The climate and living conditions were just some of the hardships these earlier settlers faced. With the new homestead act and the rush to claim land, land locators took advantage of the plentiful new business and would boast about their knowledge of the area. Unfortunately, not all locators were honest and many unsuspecting homesteaders found themselves settled on some godforsaken spot because of unscrupulous land locators.  Many of the new homesteaders were dry farmers creating another hardship, as the settlers who had come during the first round of the homestead act were ranchers. Soon the ranchers found barbed wire fence stretching across land, blocking their cattle from the springs and ponds, creating a turbulent relationship full of conflict between the dry farmers and the ranchers.

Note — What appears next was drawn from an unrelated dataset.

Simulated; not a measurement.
{"formula": "Zn5Al", "space_group": "Amm2", "property": "orbital make-up of the electronic states", "method": {"name": "r²SCAN, with Löwdin's projections of the states", "program": "our DFT code", "known_error": "In our tests on 61 crystals, our DFT code and VASP agreed within 0.05 eV on a centre and 1 point on a share nine times in ten, but another choice of orbitals often changes a share by 10 to 60% of itself, and typically moves a centre by 0.1 eV, or by 0.3 for an early metal's d and 0.7 for a metal's p."}, "notes": ["Our DFT code projects the states on free atoms' orbitals, made orthogonal by Löwdin's method, and our own script averages over energy, so counts and shares are approximate.", "A shell's centre is the mean energy of the middle 80% of its filled states, over all its element's atoms, and its marks are the means around their 10% and 90% points. Its count includes its share of the bonds, so a formally empty shell has one too.", "In our tests against measurement (in arXiv:1505.05245 and arXiv:2007.11150), r²SCAN put the d states of Zn and Cd 1.6 to 3.2 eV too high.", "Energies are from the Fermi level, and states are counted down to −17 eV. A shell may have gaps between its marks, so its centre is a mean and needn't be a level. Weight in a distant band can pull a mark far out, and the centre too.", "Densities of states are of both spins, and are converged to about 5%, except beside narrow peaks and in dips. Those at the Fermi level are averaged over about 0.1 eV, so beside a steep edge they take in its tail."], "caution": "Some of these results are doubtful; see the notes after them.", "structure": {"cell": {"a": 5.021, "b": 2.639, "c": 13.525}, "sites": [["Zn", "2a", 0, 0, 0], ["Zn", "2a", 0, 0, 0.333], ["Zn", "2a", 0, 0, 0.6662], ["Zn", "2b", 0.5, 0, 0.2222], ["Zn", "2b", 0.5, 0, 0.5586], ["Al", "2b", 0.5, 0, 0.8904]], "relaxed_in": "r²SCAN", "starting_structure": "a calculated one from the Alexandria database"}, "values": {"filled_shells": {"Zn 3d": {"electrons_per_atom": 10.0, "centre_eV": -8.09, "lower_mark_eV": -8.7, "upper_mark_eV": -7.6}, "Al 3p": {"electrons_per_atom": 3.2, "centre_eV": -4.58, "lower_mark_eV": -8.9, "upper_mark_eV": -1.2}}, "states_at_the_fermi_level_per_eV_per_atom": 0.26, "mean_states_per_eV_per_atom_in_ranges_from_the_fermi_level": {"−1.5 to 0 eV": 0.23, "−0.3 to 0 eV": 0.24, "0 to 0.3 eV": 0.26, "0 to 1.5 eV": 0.32}, "shares_at_the_fermi_level_percent": {"Al 3p": 15, "Zn 3d": 3, "the rest": 82}, "states_at_the_fermi_level_per_eV_per_atom_of_its_element": {"Zn 3d": 0.009, "Al 3p": 0.24}}, "ground_state": {"method": "r²SCAN", "program": "our DFT code", "energy_above_hull_meV_per_atom": 43, "magnetic_order": "none"}, "notes_on_the_results": {"notes": ["Within 1.5 eV of the Fermi level the density of states, per eV and atom and averaged over about 0.1 eV, is highest (0.38) at +0.95 eV. Within 1.5 eV of the Fermi level it is lowest (0.19) at −0.55 eV.", "The rest of the states lies in shells that aren't named, such as most elements' outer s, or in no orbital, as between the atoms. At the Fermi level it is so large that the named shells are a poor description. Most metals' empty p shells aren't projected on, so their neighbours' counts and shares take in part of that weight.", "The remaining notes are on the crystal's structure and ground state.", "Another structure of this formula, one from Alexandria in space group P4/mmm, lies 11 meV per atom below the crystal."]}, "run_times": {"this_property": ["Our DFT code, r²SCAN single point with density of states (6 atoms, 1,372 k-points, 8,125-point k-mesh for the density of states): 64 s on 16 vCPUs (Intel Xeon)."]}}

                Things continued this way for some time. Over the years Baxter flats became an even more popular stop in the road with the ranchers, new homesteaders and travelers passing through as it was a good place to pick up limited goods and catch up on local news & gossip. Because of the Artesian well Art and Fanny Baxter had found on their settlement years earlier, Baxter Flats was referred to more and more over the years as Artesia. By the time the oil boom hit, Baxter Flats was only a memory, Artesia was now the accepted name of the town and would later be officially incorporated under that name on December 19th, 1947.

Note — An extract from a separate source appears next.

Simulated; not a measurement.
{"formula": "Ba2YF7", "space_group": "Pnma", "property": "spin–orbit splittings at the band edges", "method": {"name": "r²SCAN with spin–orbit coupling", "program": "dft", "known_error": "In our tests on 11 semiconductors with no atom heavier than tellurium, r²SCAN's split-off energies were typically 5% under the measured ones (in Carrier and Wei, arXiv:cond-mat/0403409), while its gaps are usually too narrow, and its spin splittings have had only one test against measurement (Sakano et al., arXiv:1205.3005)."}, "notes": ["The bands, and so the gap, were made self-consistent with spin–orbit coupling, with no atom moved.", "The crystal has an inversion, which with time reversal keeps every level twofold, so no band's spins are split.", "Coordinates of k are in the reciprocal axes of the conventional cell.", "The remaining notes are on the crystal's structure and ground state.", "The gap of a halide in r²SCAN is typically 25 to 35% too narrow, by our tests."], "caution": "The crystal's structure or ground state is in some doubt; see the notes after the results.", "values": {"r²SCAN_gap_without_the_coupling_eV": 6.99, "r²SCAN_gap_with_the_coupling_eV": 6.98, "valence_top_at": "near k = (0, 0.33, 0.5)", "conduction_bottom_at": "Γ", "valence_spin_splitting_meV": 0, "valence_spin_splitting_coefficient_α_eV_Å": 0, "conduction_spin_splitting_meV": 0, "conduction_spin_splitting_coefficient_α_eV_Å": 0}, "structure": {"cell": {"a": 8.882, "b": 8, "c": 11.197}, "sites": [["Ba", "4c", 0.1034, 0.25, 0.2434], ["Ba", "4c", 0.306, 0.25, 0.8952], ["Y", "4c", 0.3161, 0.25, 0.5553], ["F", "4c", 0.0463, 0.25, 0.0126], ["F", "4c", 0.0926, 0.25, 0.6259], ["F", "4c", 0.3624, 0.25, 0.1254], ["F", "8d", 0.1261, 0.5702, 0.1929], ["F", "8d", 0.2472, 0.5744, 0.9137]], "relaxed_in": "r²SCAN", "starting_structure": "a calculated one from the Alexandria database"}, "ground_state": {"method": "r²SCAN", "program": "dft", "energy_above_hull_meV_per_atom": 113, "magnetic_order": "none"}, "notes_on_the_results": {"notes": ["Without the coupling, neither edge is a threefold level that lies clear of the other bands, so no split-off energy is given.", "The remaining notes are on the crystal's structure and ground state.", "Another structure of this formula, one from the Materials Project in space group P2_1/c, lies 95 meV per atom below the crystal."]}, "run_times": {"this_property": ["r²SCAN+SOC single point with band energies (40 atoms, 18 k-points, with a search for the band edges over many further k-points): 88 s on 16 vCPUs (Intel Xeon)."]}}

 Artesia dirt roads early 1940's

 In 1931 the oil boom hit, bringing oil men and their families from all over the world. Chevron had come to the nearby town of Rangely, Colorado and had drilled the Raven A-1, the first deep well in America that in 1933 produced 230 barrels per day, making it at that time, the most productive well of all time.

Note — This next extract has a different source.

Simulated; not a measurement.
{"formula": "CaRh6Zn5", "space_group": "Immm", "property": "electric field gradients and quadrupole couplings", "method": {"name": "r²SCAN", "program": "dft", "known_error": "In our tests on 74 crystals, 83 quadrupole couplings of various elements lay typically 10% from the measured ones, and within 25% four times in five, though small ones can be far off."}, "notes": ["The gradients are for atoms at rest. Vzz is the tensor's principal value of largest size. A coupling is the size of eQVzz/h, for the isotope's tabulated quadrupole moment Q (Stone, IAEA, INDC(NDS)-0833, 2021). A site's number counts its element's sites in the structure's order."], "caution": "Some of these results are doubtful; see the notes after them.", "values": {"sites": {"Ca": {"Vzz_1e21_V_per_m2": 0.27, "asymmetry": 0.69, "isotope": "43Ca", "quadrupole_coupling_size_MHz": 0.262, "highest_NQR_line_MHz": 0.053}, "Rh1": {"Vzz_1e21_V_per_m2": -1.1, "asymmetry": 0.47}, "Rh2": {"Vzz_1e21_V_per_m2": 1.14, "asymmetry": 0.76}, "Zn1": {"Vzz_1e21_V_per_m2": -1.33, "asymmetry": 0.17, "Vzz_axis": "along a", "isotope": "67Zn", "quadrupole_coupling_size_MHz": 3.94, "highest_NQR_line_MHz": 1.17}, "Zn2": {"Vzz_1e21_V_per_m2": 0.11, "asymmetry": 0.96, "Vzz_axis": "along b", "isotope": "67Zn", "quadrupole_coupling_size_MHz": 0.327, "highest_NQR_line_MHz": 0.087}, "Zn3": {"Vzz_1e21_V_per_m2": 1.06, "asymmetry": 0.57, "Vzz_axis": "along a", "isotope": "67Zn", "quadrupole_coupling_size_MHz": 3.13, "highest_NQR_line_MHz": 0.89}}}, "structure": {"cell": {"a": 4.307, "b": 6.146, "c": 12.861}, "sites": [["Ca", "2a", 0, 0, 0], ["Rh", "4h", 0, 0.2254, 0.5], ["Rh", "8l", 0, 0.2641, 0.1746], ["Zn", "2d", 0.5, 0, 0.5], ["Zn", "4i", 0, 0, 0.3299], ["Zn", "4j", 0.5, 0, 0.1601]], "relaxed_in": "r²SCAN", "starting_structure": "a calculated one from the Alexandria database"}, "ground_state": {"method": "r²SCAN", "program": "dft", "energy_above_hull_meV_per_atom": 87, "magnetic_order": "none"}, "notes_on_the_results": {"notes": ["At Zn2, a coarser mesh of k-points changes the gradient by 21%.", "At Ca, Rh1 and Rh2, a coarser mesh of k-points may change the gradient by up to a quarter, or by 0.04 × 10²¹ V/m² where it is small.", "Where the asymmetry is near 1, Vzz's sign and axis say little."]}, "run_times": {"this_property": ["r²SCAN single point with electric field gradients, 2 runs (12 atoms): 6 s (540 k-points) and 12 s (1,125 k-points) on 16 vCPUs (AMD EPYC)."]}}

                With the population and traffic increasing daily, new services such as hotels, gas stations and cafes were desperately needed, so in 1933 Wiley’s resort opened in Artesia. Wiley’s resort was for many an oasis in a dry land, offering good music, cocktails and dancing. By 1937 it was a main destination for people traveling along the newly constructed Highway 40 and by 1943, the height of the oil boom, Wiley’s resort had a café, dance hall, hotels, apartments, grocery stores and a park! Artesia also had a post office, bus stop, and two other restaurant/ bars, (club 40 named for the new highway and Dicks Bar and Grill.) Artesia was truly the place to be for oil workers and their families, offering amenities, jobs, schools and a place to call home. Club 40 Artesia Colorado

                                     In 1915 The Dinosaur National Monument was created by President Woodrow Wilson. It’s original boundary of an 80-acre tract, located in Jensen, Utah housed a newly exposed quarry of Dinosaur Bones. In 1938, because of the breathtaking, natural beauty of the canyons, the park was expanded to its current size of over 200,000 acres ,over half of which is located in Moffat County Colorado. Many people came to visit the park and it was a popular destination for Oil field workers and their families. In an effort to capitalize on the parks ever increasing popularity, Artesia was officially renamed Dinosaur in 1966.

Advertisement Dinosaur Gas station

 

 

 

 

Today, as you travel through Dinosaur National Monument and Moffat County, you will see plaques, buildings and reminders of the ranchers and homesteads from long ago that the park has preserved as part of  the local heritage. What replaces this bygone era and these trail blazing people are their families and friends who still live in and around Dinosaur, who truly know what an epic responsibility it is to make sure that this place, this way of life and the spirit of their ancestors never really die.